Polls may be least of UK investors’ woes

Bloomberg

With all the focus on getting the positioning right for next month’s UK election, investors may be overlooking bigger threats beyond.
Even as optimism grows that Prime Minister Boris Johnson’s party will win the vote and see through a market-friendly Brexit deal, a floundering economy and the prospect of fraught trade talks with the European Union (EU) are unnerving some.
Allianz Global Investors warns against “complacency” and Algebris Investments sees the pound staying under pressure in the longer term.
Sterling has surged about 5% this quarter as Johnson secured a withdrawal pact with the EU and got a preliminary approval for it from lawmakers, dissipating market anxiety about a no-deal Brexit.
Yet, the annual pace of economic expansion has slumped to the slowest in almost a decade, and Societe Generale SA strategist Kit Juckes sees the effects of Brexit shaving half a percentage point off growth every year over the coming decade.
“Over the long term, there is probably some complacency,” said Kacper Brzezniak, a portfolio manager at Allianz Global. “The deal currently being proposed by Johnson and the rest would have been considered the hardest of hard Brexits before where people had forecasts like $1.15 for sterling.

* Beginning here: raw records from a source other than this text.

Relaxed structures: R-3c Fe2O3(01-12) on P3221 SiO2(10-10)

1 cell of Fe2O3(01-12) on 1 of SiO2(10-10), with [2-1-10] along [1-210]; the film is strained by −0.3% and −2.4% in the plane and +2.3% along its normal. The learned potential PET-MAD placed the film on the substrate, for up to three pairs of terminations. DFT then relaxed up to 6 Å on each side of the interface, with the rest of the substrate held and the rest of the film rigid, and the same atoms of each slab alone.

The interface (24 Fe, 66 O and 15 Si atoms), relaxed in r2SCAN+rVV10:
105
Lattice="4.874 0 0 0 5.3827 0 0 0 56" pbc="T T F"
O 4.473 4.505 6.501
Si 4.843 3.753 7.752
O 4.135 2.419 8.294
O 1.075 4.196 8.848
O 2.128 1.178 9.438
Si 3.595 1.794 9.684
Si 1.16 5.38 9.96
O 4.555 0.599 10.191
O 3.562 2.972 10.786
O 1.696 4.76 11.343
Si 2.619 3.579 11.947
O 1.676 2.396 12.511
O 3.544 4.193 13.111
O 4.529 1.19 13.68
Si 1.132 1.794 13.906
Si 3.569 0 14.206
O 2.092 0.604 14.432
O 1.107 2.984 15
O 4.112 4.779 15.598
Si 0.173 3.588 16.166
O 4.112 2.398 16.735
O 1.107 4.193 17.332
O 2.092 1.19 17.901
Si 3.569 1.794 18.127
Si 1.132 0 18.427
O 4.529 0.604 18.653
O 3.544 2.984 19.221
O 1.675 4.779 19.819
Si 2.61 3.588 20.387
O 1.675 2.398 20.956
O 3.544 4.193 21.553
O 4.529 1.19 22.122
Si 1.132 1.794 22.348
Si 3.566 0.002 22.646
O 2.087 0.599 22.866
O 1.121 2.995 23.436
O 4.099 4.761 24.037
Si 0.1 3.514 24.571
O 4.031 2.257 24.958
O 0.9 4.011 25.882
O 2.051 0.96 26.065
Si 3.419 1.768 26.37
Si 1.062 5.314 26.805
O 4.467 0.666 27.053
O 3.217 2.997 27.35
O 1.476 5.038 28.359
O 0.76 2.431 28.956
Fe 2.427 3.277 28.997
Fe 4.868 0.749 29.211
O 3.861 4.538 29.849
O 3.327 1.783 29.931
Fe 4.87 3.087 30.674
Fe 2.514 0.292 30.819
O 0.772 1.005 31.095
O 1.691 3.831 31.068
O 3.243 0.179 32.543
O 4.16 2.872 32.474
Fe 2.459 3.634 32.84
Fe 0.068 0.976 32.852
O 1.547 2.154 33.641
O 0.973 4.85 33.661
Fe 2.469 0.662 34.459
Fe 0.052 3.353 34.461
O 4.146 1.516 34.814
O 3.25 4.208 34.815
O 1.708 0.521 36.229
O 0.813 3.213 36.23
Fe 0.032 1.374 36.583
Fe 2.489 4.066 36.584
O 3.408 2.559 37.392
O 3.988 5.252 37.394
Fe 2.489 1.053 38.202
Fe 0.032 3.744 38.201
O 0.812 1.908 38.556
O 1.709 4.598 38.556
O 3.25 0.912 39.972
O 4.145 3.603 39.971
Fe 0.052 1.765 40.325
Fe 2.469 4.456 40.325
O 0.971 0.258 41.134
O 1.551 2.951 41.135
Fe 2.469 1.443 41.943
Fe 0.052 4.135 41.944
O 4.146 2.298 42.297
O 3.25 4.989 42.298
O 1.708 1.302 43.712
O 0.813 3.994 43.714
Fe 0.032 2.155 44.066
Fe 2.489 4.847 44.067
O 3.988 0.65 44.877
O 3.408 3.34 44.875
Fe 2.484 1.827 45.624
Fe 0.036 4.518 45.624
O 0.795 2.63 45.989
O 1.728 5.32 45.987
O 3.242 1.696 47.358
O 4.156 4.388 47.361
Fe 0.084 2.465 47.781
Fe 2.438 5.157 47.78
O 0.99 0.958 48.602
O 1.533 3.651 48.602
Fe 2.63 2.12 49.18
Fe 4.768 4.811 49.183
O 3.211 0.341 49.603
O 4.188 3.03 49.602

The strained slab of R-3c Fe2O3(01-12) alone (24 Fe and 36 O atoms), relaxed in r2SCAN+rVV10:
60
Lattice="4.874 0 0 0 5.3827 0 0 0 34.56" pbc="T T F"
O 0.833 2.359 6.844
O 1.741 5.051 6.844
Fe 0.245 0.629 7.275
Fe 2.329 3.32 7.275
O 3.434 1.799 7.891
O 4.014 4.49 7.891
Fe 2.598 0.294 8.72
Fe 4.85 2.986 8.72
O 0.845 1.008 9.138
O 1.729 3.699 9.138
O 3.268 0.133 10.512
O 4.181 2.824 10.512
Fe 0.087 0.911 10.879
Fe 2.487 3.602 10.879
O 1.574 2.107 11.675
O 1 4.798 11.675
Fe 2.495 0.607 12.462
Fe 0.079 3.298 12.463
O 4.173 1.461 12.816
O 3.276 4.153 12.817
O 1.735 0.465 14.232
O 0.84 3.157 14.233
Fe 0.059 1.319 14.585
Fe 2.516 4.011 14.586
O 3.434 2.503 15.394
O 4.015 5.196 15.396
Fe 2.516 0.997 16.205
Fe 0.059 3.688 16.203
O 0.839 1.852 16.559
O 1.736 4.543 16.558
O 3.277 0.856 17.974
O 4.172 3.547 17.973
Fe 0.079 1.71 18.327
Fe 2.496 4.4 18.327
O 0.997 0.202 19.136
O 1.578 2.896 19.137
Fe 2.495 1.388 19.945
Fe 0.079 4.079 19.946
O 4.173 2.242 20.299
O 3.276 4.934 20.3
O 1.735 1.246 21.715
O 0.84 3.938 21.716
Fe 0.059 2.1 22.069
Fe 2.516 4.792 22.069
O 4.015 0.595 22.879
O 3.434 3.284 22.877
Fe 2.511 1.771 23.627
Fe 0.063 4.463 23.626
O 0.822 2.574 23.991
O 1.755 5.265 23.99
O 3.269 1.641 25.36
O 4.183 4.333 25.363
Fe 0.111 2.409 25.783
Fe 2.465 5.102 25.782
O 1.017 0.903 26.604
O 1.56 3.595 26.604
Fe 2.657 2.065 27.183
Fe 4.795 4.756 27.185
O 3.237 0.286 27.605
O 4.215 2.974 27.604

The interface (24 Fe, 66 O and 15 Si atoms), relaxed in r2SCAN+rVV10:
105
Lattice="4.874 0 0 0 5.3827 0 0 0 56" pbc="T T F"
O 0.984 3.945 7.087
O 2.753 0.761 7.325
Si 1.468 5.165 7.876
Si 3.839 1.584 8.094
O 0.406 1.032 8.182
O 3.558 2.802 9.038
O 1.97 4.863 9.44
Si 2.636 3.586 10.136
O 1.626 2.469 10.71
O 3.572 4.16 11.322
O 4.532 1.18 11.845
Si 1.129 1.802 12.09
Si 3.569 0 12.391
O 2.092 0.604 12.617
O 1.107 2.984 13.185
O 4.112 4.779 13.783
Si 0.173 3.588 14.351
O 4.112 2.398 14.919
O 1.107 4.193 15.517
O 2.092 1.19 16.086
Si 3.569 1.794 16.312
Si 1.132 0 16.612
O 4.529 0.604 16.838
O 3.544 2.984 17.406
O 1.675 4.779 18.004
Si 2.61 3.588 18.572
O 1.675 2.398 19.14
O 3.544 4.193 19.738
O 4.529 1.19 20.307
Si 1.132 1.794 20.533
Si 3.569 0 20.833
O 2.092 0.604 21.059
O 1.107 2.984 21.627
O 4.112 4.777 22.224
Si 0.104 3.524 22.768
O 3.988 2.31 23.17
O 0.934 4.028 24.059
O 1.933 1.056 24.235
Si 3.384 1.698 24.53
Si 0.973 5.373 24.97
O 4.354 0.554 25.128
O 3.206 2.902 25.586
O 1.64 4.918 26.405
Si 2.147 3.358 26.704
O 0.878 2.421 26.858
O 2.981 3.568 28.1
O 3.819 0.873 28.282
Fe 4.662 2.558 28.407
Fe 2.202 0.083 28.609
O 0.686 4.184 29.251
O 1.241 1.507 29.394
Fe 4.611 0.272 30.106
Fe 2.132 3.015 30.18
O 3.829 2.256 30.494
O 2.89 4.903 30.48
O 0.446 0.434 31.898
O 1.378 3.138 31.922
Fe 4.549 2.349 32.238
Fe 2.14 5.052 32.27
O 3.061 1.155 33.051
O 3.637 3.846 33.055
Fe 2.141 2.65 33.86
Fe 4.558 5.341 33.859
O 0.465 1.795 34.214
O 1.361 4.487 34.213
O 3.797 0.1 35.629
O 2.902 2.791 35.63
Fe 4.578 1.938 35.983
Fe 2.121 4.629 35.983
O 1.203 0.752 36.793
O 0.623 3.445 36.791
Fe 2.121 2.259 37.6
Fe 4.578 4.951 37.602
O 3.798 1.405 37.955
O 2.902 4.096 37.956
O 1.36 2.401 39.37
O 0.465 5.092 39.371
Fe 4.558 1.547 39.724
Fe 2.141 4.238 39.725
O 3.06 0.363 40.533
O 3.64 3.052 40.534
Fe 2.141 1.869 41.343
Fe 4.558 4.56 41.342
O 0.465 1.014 41.697
O 1.361 3.706 41.696
O 2.902 2.01 43.113
O 3.797 4.702 43.112
Fe 4.578 1.156 43.466
Fe 2.121 3.848 43.466
O 0.623 2.664 44.275
O 1.203 5.353 44.276
Fe 2.125 1.485 45.023
Fe 4.574 4.177 45.024
O 3.817 0.683 45.387
O 2.884 3.374 45.389
O 1.371 1.615 46.76
O 0.458 4.307 46.757
Fe 4.527 0.846 47.179
Fe 2.173 3.539 47.18
O 3.622 2.353 48.002
O 3.079 5.045 48.001
Fe 1.983 1.192 48.582
Fe 4.719 3.883 48.58
O 0.426 0.279 49.003
O 1.403 2.974 49.001

Relaxed structures: InGa2AsSb2

A uniaxial stress strained InGa2AsSb2 along [100]. Positive strain is tensile. Indices refer to the conventional cell of the ordered crystal (I-4m2). The atoms and the rest of the lattice relaxed, so that the only stress is the imposed one.

InGa2AsSb2 (I-4m2), -0.5% uniaxial strain along [100], relaxed in r2SCAN (VASP):
{"group": "Imm2", "cell": {"a": 4.304, "b": 4.327, "c": 18.471}, "sites": [["As", "2a", 0, 0, 0.2501], ["Ga", "2b", 0, 0.5, 0.3224], ["Ga", "2b", 0, 0.5, 0.6774], ["In", "2b", 0, 0.5, 0.9998], ["Sb", "2a", 0, 0, 0.5952], ["Sb", "2a", 0, 0, 0.9051]]}

InGa2AsSb2 (I-4m2), -0.5% uniaxial strain along [100], relaxed in PBEsol (Quantum ESPRESSO):
{"group": "Imm2", "cell": {"a": 4.289, "b": 4.312, "c": 18.356}, "sites": [["As", "2a", 0, 0, 0.2501], ["Ga", "2b", 0, 0.5, 0.3223], ["Ga", "2b", 0, 0.5, 0.6774], ["In", "2b", 0, 0.5, 0.9998], ["Sb", "2a", 0, 0, 0.5951], ["Sb", "2a", 0, 0, 0.9052]]}

InGa2AsSb2 (I-4m2), -0.5% uniaxial strain along [100], relaxed in LDA (CP2K):
{"group": "Imm2", "cell": {"a": 4.258, "b": 4.282, "c": 18.22}, "sites": [["As", "2b", 0, 0.5, 0.2501], ["Ga", "2a", 0, 0, 0.3225], ["Ga", "2a", 0, 0, 0.6772], ["In", "2a", 0, 0, 0.9998], ["Sb", "2b", 0, 0.5, 0.5951], ["Sb", "2b", 0, 0.5, 0.9053]]}

InGa2AsSb2 (I-4m2), +0.5% uniaxial strain along [100], relaxed in r2SCAN (VASP):
{"group": "Imm2", "cell": {"a": 4.325, "b": 4.347, "c": 18.386}, "sites": [["As", "2a", 0, 0, 0.2501], ["Ga", "2b", 0, 0.5, 0.3224], ["Ga", "2b", 0, 0.5, 0.6774], ["In", "2b", 0, 0.5, 0.9998], ["Sb", "2a", 0, 0, 0.5952], ["Sb", "2a", 0, 0, 0.9051]]}

InGa2AsSb2 (I-4m2), +0.5% uniaxial strain along [100], relaxed in PBEsol (Quantum ESPRESSO):
{"group": "Imm2", "cell": {"a": 4.307, "b": 4.332, "c": 18.277}, "sites": [["As", "2b", 0, 0.5, 0.2501], ["Ga", "2a", 0, 0, 0.3223], ["Ga", "2a", 0, 0, 0.6774], ["In", "2a", 0, 0, 0.9998], ["Sb", "2b", 0, 0.5, 0.5952], ["Sb", "2b", 0, 0.5, 0.9052]]}

InGa2AsSb2 (I-4m2), +0.5% uniaxial strain along [100], relaxed in LDA (CP2K):
{"group": "Imm2", "cell": {"a": 4.278, "b": 4.301, "c": 18.141}, "sites": [["As", "2b", 0, 0.5, 0.2501], ["Ga", "2a", 0, 0, 0.3225], ["Ga", "2a", 0, 0, 0.6772], ["In", "2a", 0, 0, 0.9998], ["Sb", "2b", 0, 0.5, 0.5951], ["Sb", "2b", 0, 0.5, 0.9053]]}

InGa2AsSb2 (I-4m2), +1% uniaxial strain along [100], relaxed in r2SCAN (VASP):
{"group": "Imm2", "cell": {"a": 4.324, "b": 4.369, "c": 18.347}, "sites": [["As", "2a", 0, 0, 0.2502], ["Ga", "2b", 0, 0.5, 0.3223], ["Ga", "2b", 0, 0.5, 0.6773], ["In", "2b", 0, 0.5, 0.9997], ["Sb", "2a", 0, 0, 0.5953], ["Sb", "2a", 0, 0, 0.9052]]}

InGa2AsSb2 (I-4m2), +1% uniaxial strain along [100], relaxed in PBEsol (Quantum ESPRESSO):
{"group": "Imm2", "cell": {"a": 4.307, "b": 4.354, "c": 18.229}, "sites": [["As", "2a", 0, 0, 0.2502], ["Ga", "2b", 0, 0.5, 0.3221], ["Ga", "2b", 0, 0.5, 0.6774], ["In", "2b", 0, 0.5, 0.9996], ["Sb", "2a", 0, 0, 0.5954], ["Sb", "2a", 0, 0, 0.9053]]}

InGa2AsSb2 (I-4m2), +1% uniaxial strain along [100], relaxed in LDA (CP2K):
{"group": "Imm2", "cell": {"a": 4.277, "b": 4.323, "c": 18.098}, "sites": [["As", "2a", 0, 0, 0.2502], ["Ga", "2b", 0, 0.5, 0.3224], ["Ga", "2b", 0, 0.5, 0.6771], ["In", "2b", 0, 0.5, 0.9996], ["Sb", "2a", 0, 0, 0.5952], ["Sb", "2a", 0, 0, 0.9054]]}

InGa2AsSb2 (I-4m2), +1% uniaxial strain along [100], other dimensions held, relaxed in r2SCAN (VASP):
{"group": "Imm2", "cell": {"a": 4.325, "b": 4.369, "c": 18.429}, "sites": [["As", "2a", 0, 0, 0.2502], ["Ga", "2b", 0, 0.5, 0.3223], ["Ga", "2b", 0, 0.5, 0.6773], ["In", "2b", 0, 0.5, 0.9997], ["Sb", "2a", 0, 0, 0.5953], ["Sb", "2a", 0, 0, 0.9053]]}

InGa2AsSb2 (I-4m2), +1% uniaxial strain along [100], other dimensions held, relaxed in PBEsol (Quantum ESPRESSO):
{"group": "Imm2", "cell": {"a": 4.311, "b": 4.354, "c": 18.312}, "sites": [["As", "2b", 0, 0.5, 0.2502], ["Ga", "2a", 0, 0, 0.3223], ["Ga", "2a", 0, 0, 0.6773], ["In", "2a", 0, 0, 0.9997], ["Sb", "2b", 0, 0.5, 0.5952], ["Sb", "2b", 0, 0.5, 0.9054]]}

InGa2AsSb2 (I-4m2), +1% uniaxial strain along [100], other dimensions held, relaxed in LDA (CP2K):
{"group": "Imm2", "cell": {"a": 4.28, "b": 4.323, "c": 18.181}, "sites": [["As", "2b", 0, 0.5, 0.2502], ["Ga", "2a", 0, 0, 0.3225], ["Ga", "2a", 0, 0, 0.6771], ["In", "2a", 0, 0, 0.9997], ["Sb", "2b", 0, 0.5, 0.5951], ["Sb", "2b", 0, 0.5, 0.9054]]}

Now it looks like if we avoid a no-deal people are going to be relieved.”
Brzezniak is currently neutral on the pound but aims at shorting the currency if it climbs to $1.32 or higheraround $1.29.
Sterling gained about 1% as opinion polls suggested support is on the rise for the ruling Conservative Party ahead of the December 12 vote.
The currency may climb to $1.34 should Johnson’s party win, seen as the most likely outcome, according to a Bloomberg survey last week. The next most likely scenario — a Labour Party-led coalition — would only send the pound down less than 1% in the short term, the survey showed.